Nevada legislators were particularly active in this direction. In 1931, a law was passed here that legalized most forms of gambling and turned them into one of the main sources of income for the state. Historians note that one of the most important figures of that time was gold prospector Nick Abelman. Gambling saloons were opened on almost all of his claims. However, he paid the most attention to the city of Reno, where he had settled since 1920. Here, he opened his first full-fledged casinos.

In 1931, when gambling was legalized in Reno, Abelman and two partners founded a gambling club called the Ship and Bottle.

Almost every visitor to the hospitable state of Nevada considered it their moral duty to leave some money in one of the legal casinos. However, there were still few of them in the early 1930s. For example, in Las Vegas, only four had opened.

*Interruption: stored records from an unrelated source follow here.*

Relaxed structures from a DFT study of an adlayer of HCOO on W(110)

They can include metastable forms and reference structures, such as a clean host or a free molecule. Learned potentials proposed many of the starting structures, and made any amorphous part.

A slab (C6H6O12W64), relaxed in rev-vdW-DF2 with the first 32 atoms held:
88
Lattice="10.9878 0 0 -3.6626 10.3594 0 0 0 25" pbc="T T F"
W 0 0 6
W 2.747 0 6
W 5.494 0 6
W 8.241 0 6
W -0.916 2.59 6
W 1.831 2.59 6
W 4.578 2.59 6
W 7.325 2.59 6
W -1.831 5.18 6
W 0.916 5.18 6
W 3.663 5.18 6
W 6.41 5.18 6
W -2.747 7.769 6
W 0 7.769 6
W 2.747 7.769 6
W 5.494 7.769 6
W 0.916 1.295 8.243
W 3.663 1.295 8.243
W 6.41 1.295 8.243
W 9.156 1.295 8.243
W 0 3.885 8.243
W 2.747 3.885 8.243
W 5.494 3.885 8.243
W 8.241 3.885 8.243
W -0.916 6.475 8.243
W 1.831 6.475 8.243
W 4.578 6.475 8.243
W 7.325 6.475 8.243
W -1.831 9.064 8.243
W 0.916 9.064 8.243
W 3.663 9.064 8.243
W 6.41 9.064 8.243
W 5.489 0.001 10.494
W 8.239 0 10.494
W 10.979 0.015 10.472
W 1.83 2.582 10.488
W 4.578 2.58 10.491
W 7.332 2.598 10.493
W 10.049 2.606 10.483
W -1.815 5.183 10.469
W 0.937 5.157 10.476
W 3.671 5.179 10.488
W 6.412 5.187 10.487
W 0.016 7.75 10.478
W 2.742 7.766 10.49
W 5.479 7.795 10.482
W 8.229 7.78 10.473
W -0.912 10.342 10.468
W 0.92 1.259 12.595
W -0.929 6.471 12.601
W 7.357 6.49 12.597
W -1.849 9.048 12.612
W 3.635 1.275 12.73
W 6.392 1.29 12.701
W 9.17 1.315 12.701
W 0.006 3.894 12.701
W 2.74 3.867 12.697
W 5.504 3.899 12.699
W 8.243 3.921 12.741
W 1.831 6.474 12.702
W 4.591 6.473 12.7
W 0.885 9.039 12.71
W 3.672 9.072 12.7
W 6.43 9.066 12.744
O 3.904 1.263 14.805
O 6.151 1.333 14.782
O 9.045 1.523 14.789
O 8.339 3.657 14.811
O 0.278 3.762 14.801
O 2.518 3.932 14.786
O 5.363 4.091 14.787
O 4.77 6.258 14.799
O 1.665 6.686 14.801
O 1.047 8.846 14.8
O 3.904 9.028 14.784
O 6.151 9.077 14.817
C 5.032 1.307 15.383
C 8.68 2.58 15.39
C 1.403 3.858 15.384
C 5.049 5.165 15.382
C 1.388 7.778 15.39
C 5.02 9.052 15.391
H 5.042 1.322 16.485
H 8.662 2.564 16.491
H 1.41 3.866 16.486
H 5.032 5.154 16.485
H 1.425 7.788 16.492
H 5.005 9.045 16.493

A slab (C6H6O12W64), relaxed in rev-vdW-DF2 with the first 32 atoms held:
88
Lattice="10.9878 0 0 -3.6626 10.3594 0 0 0 25" pbc="T T F"
W 0 0 6
W 2.747 0 6
W 5.494 0 6
W 8.241 0 6
W -0.916 2.59 6
W 1.831 2.59 6
W 4.578 2.59 6
W 7.325 2.59 6
W -1.831 5.18 6
W 0.916 5.18 6
W 3.663 5.18 6
W 6.41 5.18 6
W -2.747 7.769 6
W 0 7.769 6
W 2.747 7.769 6
W 5.494 7.769 6
W 0.916 1.295 8.243
W 3.663 1.295 8.243
W 6.41 1.295 8.243
W 9.156 1.295 8.243
W 0 3.885 8.243
W 2.747 3.885 8.243
W 5.494 3.885 8.243
W 8.241 3.885 8.243
W -0.916 6.475 8.243
W 1.831 6.475 8.243
W 4.578 6.475 8.243
W 7.325 6.475 8.243
W -1.831 9.064 8.243
W 0.916 9.064 8.243
W 3.663 9.064 8.243
W 6.41 9.064 8.243
W 5.481 0.014 10.494
W 8.23 0 10.489
W -0.898 2.608 10.46
W 1.835 2.587 10.489
W 4.576 2.597 10.487
W 7.321 2.594 10.479
W 0.92 5.185 10.491
W 3.672 5.181 10.488
W 6.435 5.175 10.493
W 9.148 5.182 10.5
W 0.011 7.748 10.472
W 2.736 7.765 10.457
W 5.499 7.769 10.495
W 8.235 7.771 10.483
W -0.921 10.355 10.478
W 7.312 10.353 10.48
W 9.15 1.33 12.614
W 4.565 6.506 12.607
W 3.623 9.007 12.633
W -1.891 9.069 12.597
W 0.962 1.284 12.702
W 3.672 1.27 12.707
W 6.407 1.258 12.684
W -0.003 3.868 12.691
W 2.762 3.899 12.695
W 5.51 3.855 12.701
W 8.251 3.885 12.724
W -0.91 6.488 12.701
W 1.852 6.467 12.728
W 0.86 9.049 12.666
W 6.392 9.075 12.717
W 7.29 6.514 12.759
O 9.353 0.023 14.33
O 3.33 10.344 14.359
C 8.165 0.704 14.524
O 3.926 1.081 14.796
O 0.829 1.513 14.789
O 0.124 3.647 14.777
O 2.99 3.818 14.784
O 5.23 3.993 14.8
O 8.143 4.101 14.801
O 7.418 6.227 14.825
O -0.665 6.442 14.786
O 1.583 6.479 14.802
O 0.69 9.236 14.768
H 8.171 1.325 15.431
C 0.495 2.589 15.372
C 4.105 3.891 15.383
C 7.783 5.16 15.404
C 0.455 6.451 15.383
C 0.507 10.334 15.374
H 0.522 2.604 16.474
H 4.098 3.878 16.485
H 7.784 5.149 16.505
H 0.448 6.437 16.485
H 0.55 10.33 16.475

A slab (C6H6O12W64), relaxed in rev-vdW-DF2 with the first 32 atoms held:
88
Lattice="10.9878 0 0 -3.6626 10.3594 0 0 0 25" pbc="T T F"
W 0 0 6
W 2.747 0 6
W 5.494 0 6
W 8.241 0 6
W -0.916 2.59 6
W 1.831 2.59 6
W 4.578 2.59 6
W 7.325 2.59 6
W -1.831 5.18 6
W 0.916 5.18 6
W 3.663 5.18 6
W 6.41 5.18 6
W -2.747 7.769 6
W 0 7.769 6
W 2.747 7.769 6
W 5.494 7.769 6
W 0.916 1.295 8.243
W 3.663 1.295 8.243
W 6.41 1.295 8.243
W 9.156 1.295 8.243
W 0 3.885 8.243
W 2.747 3.885 8.243
W 5.494 3.885 8.243
W 8.241 3.885 8.243
W -0.916 6.475 8.243
W 1.831 6.475 8.243
W 4.578 6.475 8.243
W 7.325 6.475 8.243
W -1.831 9.064 8.243
W 0.916 9.064 8.243
W 3.663 9.064 8.243
W 6.41 9.064 8.243
W 5.498 0.004 10.491
W 8.223 0.012 10.482
W 1.829 2.587 10.482
W 4.58 2.593 10.482
W 7.34 2.59 10.481
W 10.058 2.59 10.481
W -1.813 5.167 10.482
W 0.912 5.176 10.491
W 3.649 5.202 10.479
W 6.413 5.183 10.479
W -2.74 7.753 10.47
W -0.002 7.769 10.495
W 2.749 7.77 10.495
W 5.487 7.786 10.47
W -0.902 10.337 10.479
W 7.322 10.357 10.479
W 0.905 1.288 12.588
W 5.504 3.892 12.588
W 7.315 6.473 12.608
W 6.42 9.066 12.608
W 3.644 1.3 12.695
W 6.371 1.304 12.707
W 9.194 1.298 12.721
W 0.039 3.876 12.708
W 2.766 3.879 12.695
W 8.204 3.881 12.721
W -0.941 6.448 12.712
W 1.852 6.488 12.696
W 4.61 6.484 12.734
W -1.863 9.055 12.735
W 0.895 9.051 12.697
W 3.688 9.091 12.712
O 6.39 1.063 14.799
O 3.412 1.486 14.796
O 9.137 1.553 14.813
O 8.26 3.626 14.813
O 2.998 3.693 14.796
O 0.02 4.117 14.799
O -0.763 6.225 14.794
O 2.093 6.448 14.78
O 4.339 6.502 14.812
O -1.591 9.036 14.812
O 0.654 9.089 14.78
O 3.511 9.314 14.794
C 3.205 2.59 15.387
C 8.698 2.59 15.4
C -0.332 5.19 15.384
C 3.209 6.472 15.386
C -0.462 9.064 15.386
C 3.081 10.35 15.384
H 3.205 2.59 16.49
H 8.697 2.589 16.503
H -0.267 5.218 16.484
H 3.194 6.465 16.488
H -0.447 9.069 16.488
H 3.018 10.322 16.484

A slab (C6H6O12W64), relaxed in rev-vdW-DF2 with the first 32 atoms held:
88
Lattice="10.9878 0 0 -3.6626 10.3594 0 0 0 25" pbc="T T F"
W 0 0 6
W 2.747 0 6
W 5.494 0 6
W 8.241 0 6
W -0.916 2.59 6
W 1.831 2.59 6
W 4.578 2.59 6
W 7.325 2.59 6
W -1.831 5.18 6
W 0.916 5.18 6
W 3.663 5.18 6
W 6.41 5.18 6
W -2.747 7.769 6
W 0 7.769 6
W 2.747 7.769 6
W 5.494 7.769 6
W 0.916 1.295 8.243
W 3.663 1.295 8.243
W 6.41 1.295 8.243
W 9.156 1.295 8.243
W 0 3.885 8.243
W 2.747 3.885 8.243
W 5.494 3.885 8.243
W 8.241 3.885 8.243
W -0.916 6.475 8.243
W 1.831 6.475 8.243
W 4.578 6.475 8.243
W 7.325 6.475 8.243
W -1.831 9.064 8.243
W 0.916 9.064 8.243
W 3.663 9.064 8.243
W 6.41 9.064 8.243
W 2.746 0.008 10.496
W 8.233 0.011 10.468
W -0.914 2.594 10.495
W 1.83 2.586 10.495
W 4.598 2.576 10.475
W 7.305 2.603 10.475
W 0.908 5.191 10.468
W 3.67 5.169 10.468
W 6.408 5.188 10.496
W 9.158 5.171 10.496
W -2.727 7.756 10.475
W -0.02 7.783 10.475
W 2.748 7.774 10.495
W 5.492 7.765 10.495
W -3.655 10.349 10.468
W 1.833 10.351 10.496
W 9.163 1.278 12.593
W 2.74 3.902 12.593
W 1.838 6.457 12.593
W 6.403 9.082 12.593
W 0.888 1.289 12.739
W 3.652 1.298 12.703
W 6.425 1.308 12.702
W 0.028 3.891 12.739
W 5.479 3.871 12.702
W 8.251 3.881 12.703
W -0.9 6.488 12.702
W 4.55 6.468 12.739
W 7.315 6.478 12.704
W -1.847 9.051 12.702
W 0.926 9.061 12.703
W 3.691 9.07 12.739
O 1.148 1.247 14.816
O 3.39 1.4 14.799
O 6.306 1.523 14.793
O 5.598 3.656 14.793
O 8.514 3.78 14.799
O -0.232 3.933 14.816
O 4.811 6.426 14.816
O 7.053 6.58 14.799
O -1.019 6.702 14.793
O -1.728 8.835 14.793
O 1.189 8.96 14.799
O 3.43 9.113 14.816
C 2.272 1.31 15.398
C 5.952 2.589 15.382
C -1.356 3.87 15.398
C 5.935 6.49 15.398
C -1.373 7.769 15.382
C 2.306 9.05 15.398
H 2.281 1.305 16.5
H 5.951 2.588 16.485
H -1.365 3.877 16.5
H 5.944 6.485 16.5
H -1.374 7.768 16.485
H 2.297 9.057 16.5

A slab (C8H8O16W64), relaxed in rev-vdW-DF2 with the first 32 atoms held:
96
Lattice="10.9878 0 0 -3.6626 10.3594 0 0 0 25" pbc="T T F"
W 0 0 6
W 2.747 0 6
W 5.494 0 6
W 8.241 0 6
W -0.916 2.59 6
W 1.831 2.59 6
W 4.578 2.59 6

Moves towards legalization were happening in other states as well:

In New York, several new racetracks were built, and national lotteries were revived. In the city of Saratoga Springs, located in the northern part of the state near natural mineral springs, horse races were organized, hotels were built, and various forms of gambling were offered. In Cleveland, Ohio, the so-called “Harvard Club” emerged, operating from 1930 to 1941. It was considered one of the largest gambling establishments in the country and attracted guests from even New York and Chicago. The casino could accommodate up to a thousand visitors at a time. However, the status of the national gambling capital was ultimately acquired by Las Vegas, a status it holds to this day. Although the city’s peak development came after World War II, the 1930s and 1940s saw fundamental changes that laid the foundation for its evolution as a gambling hub in the United States.